Attaching data to specific dimensions – such as projects, funds, resources, allocations of time and more – will provide a greater understanding of how grants make an impact. The more dimensions you can report against, the easier it is to bring context and meaning to data – as well as making it simpler to categorise, filter and aggregate your figures.

Of course, gathering data at such a granular level can take time (especially if you’re doing so manually). For this reason, leaning on finance software that supports this kind of in-depth grant reporting could be integral to your success.

3. Stay on top of your reports by compiling and reviewing your data regularly.

Rushing to create your grant reports will lead to stress and mistakes. It won’t do your project justice and it won’t fill your benefactor with confidence, either.

Choosing to regularly gather and examine your data will help you stay on top of the fund’s performance – empowering you to spot any errors or operational issues quickly. You won’t want your benefactor to pick up on any snags before you do and, critically, regular reporting will help you to detect key patterns that could help you to achieve greater wins.

4. Report on both positive and negative aspects of the fund’s performance.

It’s likely you’ll want to use your grant report as a chance to shout about what a great job you’ve been doing; and of course, there’s an opportunity for that.

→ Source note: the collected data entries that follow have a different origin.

Y7Cu15ZnTaO32 (P1), relaxed in r2SCAN+U:
{"group": "P1", "cell": {"a": 6.173, "b": 6.198, "c": 16.049, "alpha": 89.66, "beta": 89.47, "gamma": 101.29}, "sites": [["Ta", "1a", 0.6189, 0.3819, 0.0007], ["Zn", "1a", 0.3676, 0.8824, 0.0552], ["Y", "1a", 0.6257, 0.3739, 0.4999], ["Y", "1a", 0.1215, 0.8729, 0.2467], ["Y", "1a", 0.1256, 0.8803, 0.754], ["Y", "1a", 0.1255, 0.3822, 0.1199], ["Y", "1a", 0.6178, 0.8784, 0.8798], ["Y", "1a", 0.6238, 0.8712, 0.3729], ["Y", "1a", 0.1273, 0.3769, 0.6272], ["Cu", "1a", 0.1161, 0.1386, 0.9376], ["Cu", "1a", 0.8647, 0.8819, 0.0619], ["Cu", "1a", 0.6238, 0.6181, 0.182], ["Cu", "1a", 0.3791, 0.382, 0.8183], ["Cu", "1a", 0.1256, 0.1232, 0.4375], ["Cu", "1a", 0.8762, 0.8749, 0.5628], ["Cu", "1a", 0.6269, 0.6285, 0.6896], ["Cu", "1a", 0.373, 0.3709, 0.3101], ["Cu", "1a", 0.1109, 0.6254, 0.9417], ["Cu", "1a", 0.6219, 0.1224, 0.1827], ["Cu", "1a", 0.8753, 0.3823, 0.8175], ["Cu", "1a", 0.1254, 0.6229, 0.4368], ["Cu", "1a", 0.3763, 0.8752, 0.5634], ["Cu", "1a", 0.6275, 0.1284, 0.6898], ["Cu", "1a", 0.8733, 0.3708, 0.3106], ["O", "1a", 0.9609, 0.354, 0.9882], ["O", "1a", 0.649, 0.0389, 0.0121], ["O", "1a", 0.501, 0.8562, 0.2313], ["O", "1a", 0.1409, 0.5015, 0.7675], ["O", "1a", 0.0031, 0.3601, 0.4873], ["O", "1a", 0.64, 0.9971, 0.5126], ["O", "1a", 0.5028, 0.8647, 0.7395], ["O", "1a", 0.1378, 0.4954, 0.2608], ["O", "1a", 0.7347, 0.3817, 0.1261], ["O", "1a", 0.6147, 0.2708, 0.875], ["O", "1a", 0.248, 0.8867, 0.387], ["O", "1a", 0.112, 0.7529, 0.6137], ["O", "1a", 0.7502, 0.3918, 0.6399], ["O", "1a", 0.6085, 0.2473, 0.3601], ["O", "1a", 0.2472, 0.9013, 0.8935], ["O", "1a", 0.0981, 0.7495, 0.1098], ["O", "1a", 0.8123, 0.6838, 0.9676], ["O", "1a", 0.3177, 0.1958, 0.0299], ["O", "1a", 0.3566, 0.206, 0.2081], ["O", "1a", 0.7905, 0.6453, 0.7914], ["O", "1a", 0.8607, 0.7091, 0.4609], ["O", "1a", 0.29, 0.1392, 0.5396], ["O", "1a", 0.3653, 0.2172, 0.7165], ["O", "1a", 0.7842, 0.6324, 0.2846], ["O", "1a", 0.3994, 0.5371, 0.9218], ["O", "1a", 0.4743, 0.5951, 0.0776], ["O", "1a", 0.894, 0.0493, 0.1621], ["O", "1a", 0.9497, 0.1105, 0.8374], ["O", "1a", 0.3895, 0.5361, 0.4121], ["O", "1a", 0.4629, 0.6116, 0.5876], ["O", "1a", 0.8909, 0.0409, 0.6641], ["O", "1a", 0.9606, 0.108, 0.336]]}

Y7Cu16TcO32 (C2), relaxed in r2SCAN+U:
{"group": "C2", "cell": {"a": 7.812, "b": 9.542, "c": 16.066, "beta": 89.65}, "sites": [["Tc", "2a", 0, 0.3784, 0], ["Y", "2b", 0, 0.3743, 0.5], ["Y", "4c", 0.4995, 0.3762, 0.2462], ["Y", "4c", 0.7534, 0.6273, 0.1217], ["Y", "4c", 0.2468, 0.6243, 0.372], ["Cu", "4c", 0.1255, 0.0049, 0.9372], ["Cu", "4c", 0.6189, 0.9988, 0.1809], ["Cu", "4c", 0.1244, 0.9995, 0.4375], ["Cu", "4c", 0.6283, 0.0007, 0.69], ["Cu", "4c", 0.3681, 0.2547, 0.944], ["Cu", "4c", 0.8706, 0.2512, 0.1808], ["Cu", "4c", 0.374, 0.2494, 0.4366], ["Cu", "4c", 0.8797, 0.2498, 0.6903], ["O", "4c", 0.1547, 0.1947, 0.988], ["O", "4c", 0.6739, 0.177, 0.2319], ["O", "4c", 0.1817, 0.1789, 0.4877], ["O", "4c", 0.6849, 0.1812, 0.7397], ["O", "4c", 0.0577, 0.327, 0.1188], ["O", "4c", 0.5674, 0.3202, 0.3865], ["O", "4c", 0.0726, 0.3203, 0.6401], ["O", "4c", 0.5712, 0.3215, 0.8929], ["O", "4c", 0.2443, 0.4337, 0.9692], ["O", "4c", 0.7835, 0.4283, 0.2072], ["O", "4c", 0.2851, 0.4249, 0.46], ["O", "4c", 0.793, 0.4244, 0.7177], ["O", "4c", 0.9637, 0.5632, 0.9251], ["O", "4c", 0.4748, 0.5763, 0.1611], ["O", "4c", 0.962, 0.5738, 0.4124], ["O", "4c", 0.4662, 0.5742, 0.6643]]}

Y7Cu16TaO32 (P1), relaxed in r2SCAN+U:
{"group": "P1", "cell": {"a": 6.271, "b": 6.085, "c": 16.514, "alpha": 90.17, "beta": 89.96, "gamma": 102.17}, "sites": [["Ta", "1a", 0.6414, 0.6331, 0.1883], ["Y", "1a", 0.6183, 0.3737, 0.5027], ["Y", "1a", 0.1278, 0.8663, 0.2587], ["Y", "1a", 0.1284, 0.8787, 0.7509], ["Y", "1a", 0.1572, 0.4133, 0.1139], ["Y", "1a", 0.6349, 0.882, 0.8731], ["Y", "1a", 0.6214, 0.8818, 0.3821], ["Y", "1a", 0.1226, 0.3744, 0.6257], ["Cu", "1a", 0.6235, 0.3993, 0.9794], ["Cu", "1a", 0.153, 0.138, 0.9352], ["Cu", "1a", 0.8982, 0.8661, 0.0502], ["Cu", "1a", 0.3819, 0.3818, 0.8106], ["Cu", "1a", 0.1205, 0.1192, 0.4392], ["Cu", "1a", 0.8723, 0.8745, 0.5652], ["Cu", "1a", 0.6259, 0.6271, 0.6878], ["Cu", "1a", 0.3668, 0.383, 0.3189], ["Cu", "1a", 0.1333, 0.6216, 0.9341], ["Cu", "1a", 0.419, 0.9138, 0.0545], ["Cu", "1a", 0.6465, 0.1381, 0.1867], ["Cu", "1a", 0.88, 0.3797, 0.8124], ["Cu", "1a", 0.1172, 0.6202, 0.4416], ["Cu", "1a", 0.3709, 0.8742, 0.5649], ["Cu", "1a", 0.6258, 0.1273, 0.6881], ["Cu", "1a", 0.8717, 0.3664, 0.3173], ["O", "1a", 1.0319, 0.3613, 0.988], ["O", "1a", 0.6807, 0.0118, 0.0074], ["O", "1a", 0.4848, 0.8649, 0.2395], ["O", "1a", 0.1418, 0.4995, 0.7629], ["O", "1a", -0.008, 0.352, 0.4892], ["O", "1a", 0.6341, 0.9951, 0.5169], ["O", "1a", 0.5027, 0.8624, 0.7382], ["O", "1a", 0.1391, 0.503, 0.263], ["O", "1a", 0.8124, 0.4316, 0.1437], ["O", "1a", 0.6158, 0.2594, 0.8591], ["O", "1a", 0.2459, 0.883, 0.3912], ["O", "1a", 0.1094, 0.7536, 0.6135], ["O", "1a", 0.7488, 0.392, 0.6376], ["O", "1a", 0.5931, 0.2455, 0.3671], ["O", "1a", 0.254, 0.8927, 0.8864], ["O", "1a", 0.1534, 0.7923, 0.1019], ["O", "1a", 0.8548, 0.6774, 0.9549], ["O", "1a", 0.3603, 0.1872, 0.027], ["O", "1a", 0.4309, 0.3257, 0.205], ["O", "1a", 0.7939, 0.644, 0.7859], ["O", "1a", 0.8573, 0.7114, 0.4645], ["O", "1a", 0.2835, 0.1378, 0.5393], ["O", "1a", 0.3651, 0.216, 0.7105], ["O", "1a", 0.7794, 0.6475, 0.2935], ["O", "1a", 0.3979, 0.5477, 0.911], ["O", "1a", 0.4883, 0.6448, 0.0854], ["O", "1a", 0.8499, 0.9377, 0.1648], ["O", "1a", 0.9691, 0.1156, 0.8388], ["O", "1a", 0.3785, 0.5356, 0.42], ["O", "1a", 0.4569, 0.6097, 0.5896], ["O", "1a", 0.8866, 0.0381, 0.6657], ["O", "1a", 0.9609, 0.0924, 0.3373]]}

Y7Cu16TaO32 (C2), relaxed in r2SCAN+U:
{"group": "C2", "cell": {"a": 8.05, "b": 9.558, "c": 15.602, "beta": 90.74}, "sites": [["Ta", "2a", 0, 0.3815, 0], ["Y", "2b", 0, 0.3727, 0.5], ["Y", "4c", 0.5061, 0.3772, 0.2472], ["Y", "4c", 0.7577, 0.6307, 0.1228], ["Y", "4c", 0.251, 0.6235, 0.373], ["Cu", "4c", 0.1191, 1.0087, 0.9377], ["Cu", "4c", 0.6287, 1.0021, 0.1804], ["Cu", "4c", 0.1266, -0.0016, 0.4383], ["Cu", "4c", 0.6212, -0.0004, 0.6888], ["Cu", "4c", 0.3622, 0.2598, 0.9423], ["Cu", "4c", 0.8815, 0.2509, 0.1848], ["Cu", "4c", 0.3765, 0.2485, 0.437], ["Cu", "4c", 0.8724, 0.2488, 0.6887], ["O", "4c", 0.1537, 0.1968, 0.986], ["O", "4c", 0.6784, 0.175, 0.2285], ["O", "4c", 0.1746, 0.1736, 0.4833], ["O", "4c", 0.669, 0.1759, 0.7333], ["O", "4c", 0.0713, 0.3333, 0.1262], ["O", "4c", 0.5792, 0.3236, 0.3919], ["O", "4c", 0.0743, 0.3236, 0.6443], ["O", "4c", 0.5671, 0.3235, 0.895], ["O", "4c", 0.2399, 0.4378, 0.9676], ["O", "4c", 0.785, 0.43, 0.2128], ["O", "4c", 0.2764, 0.4276, 0.4636], ["O", "4c", 0.7775, 0.4274, 0.7213], ["O", "4c", 0.9621, 0.5685, 0.9211], ["O", "4c", 0.4907, 0.5766, 0.163], ["O", "4c", 0.9749, 0.569, 0.4094], ["O", "4c", 0.4702, 0.5698, 0.6589]]}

However, you shouldn’t be tempted to gloss over any negative findings.

Data turns to insight when you evaluate it fully, and that means finding lessons you can learn – as well as evidence of your success.

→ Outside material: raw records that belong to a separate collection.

Relaxed structures from a DFT study of interstitial H near the interface of amorphous HfO2 on amorphous SiO2

They can include metastable forms and reference structures, such as a clean host or a free molecule. Learned potentials proposed many of the starting structures, and made any amorphous part.

A periodic cell (HHf80O300Si70, charge +1), relaxed in HSE06:
451
Lattice="11 11 0 -11 11 0 0 0 24.3671" pbc="T T T"
O -4.017 14.724 0.044
O 7.032 14.695 0.08
Hf -2.966 18.362 0.147
Hf -2.943 7.363 0.162
Hf -7.666 10.782 0.217
Hf 3.323 10.8 0.214
Si -3.088 13.417 0.215
Si 7.981 13.377 0.19
O 0.627 8.899 0.4
O 1.205 14.259 0.528
O 1.196 3.276 0.561
O 0.827 19.758 0.594
Hf -6.659 7.621 0.898
Hf 4.303 7.635 0.887
O -4.053 12.303 0.932
O 7.007 12.268 0.931
O -1.709 2.811 1.084
O 1.593 11.334 1.141
O -1.735 13.825 1.05
Hf -0.427 15.635 1.137
Hf -0.406 4.626 1.156
O -4.741 8.038 1.21
O 6.216 8.006 1.204
O -9.333 11.272 1.277
O -1.975 8.734 1.424
O -1.987 19.715 1.405
Hf -0.166 21.434 1.401
O -2.271 5.855 1.521
Hf -3.772 10.082 1.485
Hf 7.258 10.091 1.482
Hf -0.172 10.431 1.476
O -2.282 16.831 1.499
O -7.511 9.31 1.855
O 3.396 9.309 1.878
O -2.018 11.197 1.851
O -7.011 11.916 1.871
O 3.962 11.899 1.862
O 8.996 11.145 1.975
Hf -8.774 13.111 2.065
Hf 2.217 13.113 2.061
O 0.659 5.872 2.289
O 0.652 16.848 2.277
O 3.447 6.723 2.472
O -6.85 14.402 2.536
O 4.126 14.387 2.522
O 3.443 17.721 2.462
Hf -5.37 12.972 2.712
Hf 5.635 12.968 2.696
O 0.141 1.357 2.881
O -5.175 10.804 2.933
O 5.826 10.807 2.926
O 0.11 12.285 2.867
O 0.219 9.133 2.965
O -3.637 14.028 2.963
O 7.358 14.014 2.985
O 0.186 20.131 3
Hf -1.77 1.877 3.103
Hf -1.781 12.891 3.094
O -1.186 4.122 3.224
Hf -3.098 4.963 3.236
O -1.192 15.104 3.212
Hf -3.094 15.978 3.244
Hf 1.616 18.626 3.208
Hf 1.665 7.612 3.273
O 7.519 9.131 3.296
O -3.458 9.151 3.306
O 1.477 3.44 3.406
Hf -1.682 8.261 3.414
O 1.44 14.4 3.397
Hf -1.676 19.293 3.412
Hf -7.289 10.465 3.493
Hf 3.734 10.467 3.509
O -5.013 5.518 3.634
Hf 4.029 5.106 3.691
Hf 4.022 16.113 3.677
O -5.009 16.513 3.658
O -8.466 12.022 3.912
O 2.497 11.983 3.882
Hf 0.388 4.979 4.325
O -2.656 6.675 4.34
O -2.8 11.579 4.324
Hf 0.385 15.971 4.319
O -2.643 17.676 4.345
O -0.073 7.108 4.402
O -8.254 8.761 4.435
O 8.175 11.588 4.363
O -0.082 18.094 4.384
O 2.764 8.771 4.478
O 2.199 5.981 4.587
O -5.649 12.693 4.641
O 5.298 12.693 4.612
O 2.192 16.964 4.565
Hf -4.345 10.107 4.848
Hf 6.68 10.089 4.856
Hf 1.12 1.97 5.002
Hf 1.12 12.954 5.013
O -1 2.319 5.159
O -6.333 10.175 5.207
O 4.695 10.17 5.22
O -0.992 13.313 5.151
O 3.887 3.897 5.323
O -1.701 9.086 5.298
O 3.885 14.897 5.314
O -1.729 20.092 5.308
O -3.342 4.439 5.436
O -4.858 8.181 5.445
O -3.329 15.431 5.442
O 6.157 8.168 5.474
O 4.482 6.297 5.58
O 4.481 17.297 5.564
Hf -4.45 6.236 5.713
O -10.714 11.163 5.702
O 0.292 11.154 5.711
Hf -4.449 17.221 5.734
O 1.282 3.882 5.813
O 1.282 14.87 5.804
O -0.815 5.3 6.013
O -0.808 16.292 6.009
Hf -6.889 8.375 6.126
Hf -1.795 11.33 6.066
Hf 9.201 11.341 6.081
Hf -1.157 7.3 6.219
Hf 4.132 8.375 6.151
Hf -1.164 18.294 6.202
Hf -6.551 13.211 6.35
Hf 4.451 13.219 6.352
Hf -1.9 3.616 6.576
Hf 2.76 5.154 6.595
O 2.431 12.648 6.614
O -8.574 12.652 6.616
Hf -1.888 14.612 6.585
Hf 2.753 16.153 6.578
O -3.697 10.663 6.672
O 7.302 10.657 6.694
O -2.937 6.804 7.064
O 0.47 8.036 7.127
O -2.614 12.83 7.135
O 8.38 12.838 7.147
O -2.925 17.789 7.071
O 0.46 19.038 7.12
O -8.229 9.712 7.341
Hf 0.819 10.074 7.274
Hf 0.819 21.077 7.252
O 2.772 9.711 7.362
O 3.148 18.019 7.434
O 3.17 7.017 7.462
O -6.106 11.565 7.526
O 4.886 11.573 7.536
O -5.077 13.89 7.587
O 5.925 13.894 7.589
O -1.204 10.328 7.767
O 9.802 10.322 7.769
O 3.433 3.69 7.934
O -5.924 8.743 7.883
O 5.084 8.755 7.903
O 3.434 14.688 7.928
O 0.009 3.06 7.998
O 1.263 5.515 8.028
O 0.017 14.058 8.004
O 1.263 16.504 8.023
O -5.153 5.779 8.06
O -5.142 16.777 8.055
Hf -4.229 11.989 8.224
Hf 6.769 11.983 8.229
Hf 1.828 2.25 8.506
O -2.186 4.269 8.468
Hf 1.836 13.254 8.512
O -2.184 15.256 8.483
O -10.114 11.47 8.699
O 0.881 11.483 8.708
Hf 1.685 7.417 8.797
Hf 1.675 18.41 8.783
Hf -6.969 10.337 8.935
Hf -3.198 6.045 8.952
Hf 4.033 10.339 8.952
Hf -3.191 17.043 8.962
Hf -0.17 4.64 9.233
Hf -5.875 15.01 9.238
Hf 5.124 15.012 9.239
Hf -0.163 15.634 9.245
O -1.201 6.504 9.264
Hf -6.09 7.37 9.329
Hf 4.91 7.369 9.338
O -1.19 17.496 9.258
O -7.666 12.274 9.491
O 3.33 12.273 9.509
O -7.807 8.48 9.65
O 0.434 8.953 9.562
O -4.896 10.45 9.574
O 6.099 10.455 9.588
O -2.565 12.139 9.635
O 8.433 12.127 9.642
O 0.432 19.938 9.576
O 3.197 8.484 9.668
Hf -0.916 10.834 9.743
Hf 10.091 10.814 9.741
O -4.063 7.606 9.804
O 6.939 7.608 9.799
O 3.826 5.778 9.926
O 3.82 16.778 9.923
O -5.023 13.212 10.035
O 5.972 13.212 10.042
O -4.115 4.63 10.179
O -4.118 15.634 10.184
O 1.391 3.547 10.266
O 1.397 14.54 10.285
O 1.089 6.286 10.498
O 1.089 17.265 10.485
O -1.934 9.284 10.643
Hf -3.017 13.921 10.578
Hf 7.976 13.909 10.581
O 9.074 9.271 10.658
O -1.161 3.708 10.878
Hf -0.58 7.697 10.892
O -1.148 14.703 10.895
Hf -0.581 18.674 10.894
Hf -3.945 9.36 10.988
Hf 7.061 9.355 10.99
O -7.007 14.634 11
O 3.996 14.638 11.009
O -0.174 0.921 11.145
O -7.1 10.581 11.241
O -0.185 11.922 11.165
O -5.874 8.335 11.279
O 5.13 8.335 11.284
O 3.897 10.58 11.266
Hf -6.816 12.664 11.384
Hf 4.192 12.665 11.396
Hf 2.612 16.076 11.448
Hf 2.61 5.07 11.453
Hf 0.273 2.636 11.887
O -2.008 6.665 11.905
Hf 0.286 13.629 11.916
O -2.034 17.624 11.861
Si -6.822 9.305 12.19
Si 4.189 9.301 12.207
O -3.657 10.892 12.161
O 7.35 10.885 12.161
O -8.634 12.89 12.338
O 2.376 12.893 12.361
O -3.149 13.438 12.434
O 7.853 13.429 12.438
O 0.36 7.952 12.573
O 0.366 18.825 12.582
O 1.051 4.369 12.95
O -5.57 12.564 12.885
O 5.439 12.555 12.896
O 3.502 5.891 13.017
O -3.735 8.217 12.977
O 7.273 8.192 12.955
O -8.091 8.714 12.986
O 2.945 8.697 13.036
Si -4.008 12.194 13.037
Si 7.001 12.18 13.044
O 1.015 15.36 13.01
O 3.502 16.923 12.998
Si -2.588 7.079 13.328
Si -2.61 18.019 13.292
O -5.79 9.74 13.395
O 5.231 9.729 13.406
O 0.318 1.966 13.774
Si -9.174 12.434 13.833
O 0.337 12.935 13.803
O -9.123 10.856 13.946
Si 1.853 12.427 13.861
O 1.957 10.854 13.995
Si 0.069 7.64 14.118
Si -4.827 8.689 14.144
Si 6.187 8.654 14.13
O -3.299 16.817 14.111
Si 0.052 18.578 14.134
O -1.333 4.184 14.233
O -3.264 5.886 14.17
O -1.532 7.829 14.307
Si -8.743 9.366 14.336
O -1.554 18.751 14.282
Si 0.261 4.587 14.401
Si 4.346 6.033 14.38
O -5.632 7.334 14.431
O 5.388 7.293 14.386
Si 2.313 9.359 14.389
O -1.348 15.17 14.387
Si 4.335 17.065 14.368
Si 0.253 15.562 14.481
O 0.441 6.168 14.617
O -3.582 11.937 14.573
O 7.439 11.909 14.573
O -5.94 15.593 14.628
O 5.093 15.645 14.585
O 0.436 17.141 14.721
O -8.207 13.117 14.905
O 2.819 13.123 14.928
O 0.942 19.655 14.925
O 0.987 8.655 14.959
Si -2.564 4.776 15.127
Si -2.63 15.793 15.183
O -3.931 9.411 15.282
O 7.074 9.363 15.276
O -7.65 9.359 15.514
O 3.391 9.342 15.59
O -3.751 3.835 15.728
Si 7.636 10.842 15.744
Si -3.282 10.868 15.718
O 3.471 17.296 15.737
O 0.722 3.917 15.794
O 3.541 6.326 15.774
O -3.791 14.811 15.776
O 0.737 14.886 15.869
Si 5.636 14.943 15.944
Si -5.41 14.88 15.991
O -1.709 10.949 16.142
O 4.997 13.486 16.243
O 9.164 10.913 16.296
O -6.072 13.425 16.289
O -1.819 5.43 16.399
Si -7.63 12.992 16.405
Si 3.466 13.008 16.398
O -2.026 16.609 16.44
O 0.259 1.481 16.827
O 0.395 12.417 16.859
Si -7.623 9.959 17.005
O 6.73 11.244 17.01
O -7.955 11.523 16.965
O 3.255 11.535 16.988
Si 0.871 2.981 17.097
Si 3.383 9.947 17.082
O -4.005 11.273 17.096
Si 0.967 13.933 17.147
Si 4.311 6.224 17.204
O -5.953 15.771 17.248
O 5.089 15.845 17.194
Si 4.177 17.195 17.198
O 2.47 2.939 17.364
O 5.563 7.236 17.385
Si -0.937 11.648 17.39
O 2.568 13.93 17.383
O -5.764 7.377 17.509
O -6.142 9.895 17.535
Si 9.985 11.693 17.461
O 4.77 9.676 17.804
Si -2.092 5.727 17.953
O -8.551 9.068 17.969
O 2.323 9.158 18.011
Si -2.009 16.746 18.038
O -3.442 6.534 18.079
Si 6.16 10.333 18.192
Si -4.782 10.367 18.155
O -1.77 12.783 18.224
O 9.117 12.839 18.238
O 3.054 17.441 18.341
O 0.129 3.506 18.447
O 3.25 6.621 18.354
O -0.88 6.603 18.526
O 7.087 9.052 18.534
O -0.639 10.511 18.511
O 0.255 14.405 18.532
O -0.674 17.517 18.504
Si -4.571 7.506 18.586
Si 6.526 7.536 18.647
O -3.99 9.016 18.564
O 10.399 10.641 18.623
O -3.231 17.573 18.602
O -2.183 15.303 18.725
O -2.31 4.368 18.785
Si 2.644 18.865 19.039
Si -1.334 3.129 19.06
Si 2.602 7.941 19.056
Si -1.241 14.064 19.068
O -5.031 11.243 19.471
O 5.981 11.252 19.485
O 1.223 7.512 19.697
O 1.272 18.652 19.8
Si -0.326 7.225 19.892
Si -0.266 18.245 19.883
Si -1.095 10.212 20.03
O -5.02 7.083 20.087
O 5.817 7.238 20.067
O -7.263 8.358 20.145
Si 9.907 10.215 20.109
O -1.095 19.606 20.189
O 3.547 8.467 20.279
O -1.056 8.626 20.274
O -2.561 10.771 20.396
O 8.425 10.76 20.438
O -1.343 2.873 20.673
Si -3.985 11.486 20.651
Si 7.016 11.496 20.68
O -1.334 13.827 20.691
O -3.808 13.072 20.803
O 7.193 13.081 20.82
O -0.062 10.998 21.027
O -0.536 6.17 21.107
Si -6.219 7.54 21.076
Si 4.648 7.612 21.106
O -0.493 17.197 21.105
O -0.099 21.887 21.203
Si -2.651 2.849 21.637
Si -2.66 13.832 21.624
O 3.883 6.304 21.671
O 3.964 17.288 21.681
O -3.187 4.322 22.011
O -4.642 10.938 22.004
O 6.316 10.934 22.013
O -3.193 15.296 22.002
O -5.562 8.477 22.245
O 5.34 8.489 22.303
Si 0.533 11.425 22.439
O 1.075 12.944 22.487
O 0.998 1.879 22.593
O 1.023 7.522 22.604
Si -10.567 11.343 22.647
O -5.817 15.271 22.617
Si -0.347 6.591 22.661
O 5.216 15.24 22.666
Si -0.335 17.605 22.665
O 1.028 18.534 22.657
O 2.583 4.132 22.78
Si 3.852 5.176 22.844
O 2.615 15.162 22.772
O 1.698 10.331 22.852
Si 3.906 16.172 22.862
Si -4.843 9.715 23.002
Si 6.12 9.718 23.016
O -9.261 10.302 22.968
O -1.584 7.466 23.145
O -2.49 13.017 23.073
O 8.535 13.052 23.054
Si -4.333 15.658 23.107
Si -4.299 4.635 23.153
O -1.582 18.462 23.153
Si 1.968 2.817 23.509
Si 1.532 8.746 23.484
H -1.379 11.776 23.482
Si 2.017 13.845 23.488
O -4.208 17.181 23.515
O -4.2 6.161 23.579
Si 1.597 19.706 23.57
O -0.23 5.362 23.714
O -0.585 11.222 23.653
O -0.234 16.351 23.696
O 7.489 9.334 23.787
O -3.47 9.359 23.787
O -7.804 8.638 23.851
O 3.103 8.686 23.872
O 10.467 11.055 23.877
O 3.137 12.818 24.047
O -7.9 12.82 24.105
O 3.922 5.97 24.243
O -5.712 10.267 24.272
O 5.259 10.263 24.296
O 3.956 16.949 24.265

A periodic cell (HHf80O300Si70, net moment 1 μB), relaxed in HSE06:
451
Lattice="11 11 0 -11 11 0 0 0 24.3671" pbc="T T T"
O 7.037 14.647 0.096
Hf -2.983 7.347 0.16
Si 7.998 13.334 0.198
Hf -3.019 18.312 0.177
Hf 3.241 10.741 0.291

If your grant report proves a positive impact, but the data also indicates that there’s further work to be done, this could be an opportunity to seek additional funding and increase your results. So, don’t shy away from highlighting where more could be achieved, and the resources needed to get there.

5. Leverage automation.

Juggling reams of spreadsheets to gather the data you need is undeniably time-consuming. If your funder needs regular reports, it can be expensive, too – just think about how many hours your finance team will need to dedicate to such arduous, detail-orientated work.

By using technology that can automate your reports, you’ll rely on far less human assistance to wrangle your insights. This means your valuable team can spend more time concentrating on what matters – running your fund!

All the while, you’ll save money that can be injected back into your nonprofit, netting bigger and better results.